Sunday, May 5, 2013
Every new beginning...
This is your favorite guest blogger Randall. Candice usually posts here, but occasionally, you need to hear from me. I had some thoughts about today, and I wanted to share them with you.
Today, as Candice and I started our day, we began reflecting on the importance of today. Today (Sunday, May 05, 2013) is the last full day before Candice and I meet our little girl for the first time. But, more importantly, today is the last day of Eliana’s life she’s come to know as “normal.” Please forgive the use of the lyric from the song, but “Every new beginning comes from some other beginning’s end.” It’s true that a new beginning starts tomorrow for our family and our little girl. However, with that beginning comes an end, which naturally deserves some mourning. So today, as you read our post, I want you to reflect on this day, and if you so choose, mourn the losses with us.

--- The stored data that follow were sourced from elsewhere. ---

Relaxed surfaces of CoTa4C2 (P-3m1)

Miller indices refer to the conventional cell with roughly a = 3.1 Å, c = 10.9 Å. A slab's termination, or an adsorbate's site, needn't be the most stable one. Unless it was free, the lattice is the bulk crystal's, which may come from another functional.

A (0001) slab (4 C, 2 Co and 8 Ta atoms, net moment 0.1 μB), relaxed in RPBE with the first 7 atoms held:
14
Lattice="3.1071 0 0 -1.5536 2.6908 0 0 0 36.193" pbc="T T F"
Co 0 0 6.35
Ta 0 1.794 8.234
C 0 0 9.557
Ta 1.554 0.897 10.788
Ta 0 1.794 13.287
C 0 0 14.523
Ta 1.554 0.897 15.818
Co 0 0 17.872
Ta 0 1.794 19.926
C 0 0 21.219
Ta 1.554 0.897 22.453
Ta 0 1.794 24.959
C 0 0 26.218
Ta 1.554 0.897 27.45

A (0001) slab with O added as an adsorbate (16 C, 8 Co, 1 O and 32 Ta atoms, net moment 0.1 μB), relaxed in RPBE with the first 28 atoms held:
57
Lattice="6.2142 0 0 -3.1071 5.3817 0 0 0 36.193" pbc="T T F"
Co 0 0 6.35
Co 3.107 0 6.35
Co -1.554 2.691 6.35
Co 1.554 2.691 6.35
Ta 0 1.794 8.234
Ta 3.107 1.794 8.234
Ta -1.554 4.485 8.234
Ta 1.554 4.485 8.234
C 0 0 9.557
C 3.107 0 9.557
C -1.554 2.691 9.557
C 1.554 2.691 9.557
Ta 1.554 0.897 10.788
Ta 4.661 0.897 10.788
Ta 0 3.588 10.788
Ta 3.107 3.588 10.788
Ta 0 1.794 13.287
Ta 3.107 1.794 13.287
Ta -1.554 4.485 13.287
Ta 1.554 4.485 13.287
C 0 0 14.523
C 3.107 0 14.523
C -1.554 2.691 14.523
C 1.554 2.691 14.523
Ta 1.554 0.897 15.818
Ta 4.661 0.897 15.818
Ta 0 3.588 15.818
Ta 3.107 3.588 15.818
Co 3.107 0 17.867
Co 1.559 2.694 17.867
Co 4.656 2.694 17.867
Co 3.107 5.376 17.867
Ta 0 1.794 19.92
Ta 3.107 1.793 19.923
Ta -1.553 4.485 19.923
Ta 1.553 4.485 19.923
C 0 0.001 21.213
C 3.107 0 21.216
C -1.552 2.69 21.213
C 1.552 2.69 21.213
Ta 1.553 0.897 22.447
Ta 4.661 0.897 22.447
Ta 0 3.588 22.447
Ta 3.107 3.588 22.444
Ta 3.107 1.787 24.948
Ta -1.547 4.488 24.948
Ta 1.547 4.488 24.948
Ta 0 1.794 24.958
C 0 0.004 26.21
C 3.107 0 26.176
C -1.55 2.689 26.21
C 1.55 2.689 26.21
Ta 3.107 3.588 27.378
Ta 1.548 0.9 27.472
Ta 4.667 0.9 27.472
Ta 0 3.581 27.472
O 0 1.794 28.616

A (0001) slab with O added as an adsorbate (16 C, 8 Co, 1 O and 32 Ta atoms, net moment 0.3 μB), relaxed in RPBE with the first 28 atoms held:
57
Lattice="6.2142 0 0 -3.1071 5.3817 0 0 0 36.193" pbc="T T F"
Co 0 0 6.35
Co 3.107 0 6.35
Co -1.554 2.691 6.35
Co 1.554 2.691 6.35
Ta 0 1.794 8.234
Ta 3.107 1.794 8.234
Ta -1.554 4.485 8.234
Ta 1.554 4.485 8.234
C 0 0 9.557
C 3.107 0 9.557
C -1.554 2.691 9.557
C 1.554 2.691 9.557
Ta 1.554 0.897 10.788
Ta 4.661 0.897 10.788
Ta 0 3.588 10.788
Ta 3.107 3.588 10.788
Ta 0 1.794 13.287
Ta 3.107 1.794 13.287
Ta -1.554 4.485 13.287
Ta 1.554 4.485 13.287
C 0 0 14.523
C 3.107 0 14.523
C -1.554 2.691 14.523
C 1.554 2.691 14.523
Ta 1.554 0.897 15.818
Ta 4.661 0.897 15.818
Ta 0 3.588 15.818
Ta 3.107 3.588 15.818
Co 0 0 17.868
Co -1.552 2.692 17.868
Co 1.552 2.692 17.868
Co 0 5.38 17.868
Ta 0 1.794 19.925
Ta 3.107 1.794 19.922
Ta -1.553 4.485 19.925
Ta 1.553 4.485 19.925
C 0 0 21.22
C 3.107 0.001 21.218
C 1.554 2.69 21.218
C 4.66 2.69 21.218
Ta 1.554 0.897 22.456
Ta 4.661 0.897 22.456
Ta 0 3.588 22.453
Ta 3.107 3.588 22.456
Ta 0 1.806 24.944
Ta -1.543 4.479 24.944
Ta 1.543 4.479 24.944
Ta 3.107 1.794 24.972
C 0 0 26.124
C 3.107 0 26.221
C -1.553 2.691 26.221
C 1.553 2.691 26.221
Ta 0 3.588 27.417
Ta 1.512 0.873 27.484
Ta 4.703 0.873 27.484
Ta 3.107 3.636 27.484
O 0 0 28.688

Today, I mourn first for Eliana’s birth mother and father. While we will never meet her birth mother, we are forever appreciative that she found a path toward survival for her little girl. We can construct one of many different scenarios in our head as to why Eliana grew up in an orphanage, but we will never know the absolute truth. Regardless of the “why”, there is likely a mother and a father out there that will never get to see their daughter fulfill her journey into loving parents’ arms, and the fact that they won’t get to know the significance of this day hurts my heart.
I mourn for the orphanage she leaves. There are caregivers there that enjoy her smile. There are caregivers there that will have a darker day tomorrow without her presence. There are friends who have become accustomed to greeting Eliana in the morning and playing games with her. These people will hurt for their loss tomorrow, and my heart hurts with them.
Finally, I mourn for our little girl. We have big plans for our family and our time together, but tomorrow, she is leaving the ONLY life she knows. When she awoke this morning, she likely went about her daily routine without any indication that her world was about to drastically change. We know that, in time, tomorrow will be a joyous day for our whole family. However, tomorrow will likely not seem so joyous to her. I hope that she is soaking up every last minute she has right now with the only family she’s ever enjoyed until now.
Today, I ask that you think on these and other things. Today has been busy. We transported ourselves via train from Hong Kong to Guangzhou, checked into the hotel we’ll call home for the next two weeks, and had orientation with our guide. Today is also, however, a day of mourning for us. But when you lay your head down tonight, rest well and know that celebration is coming.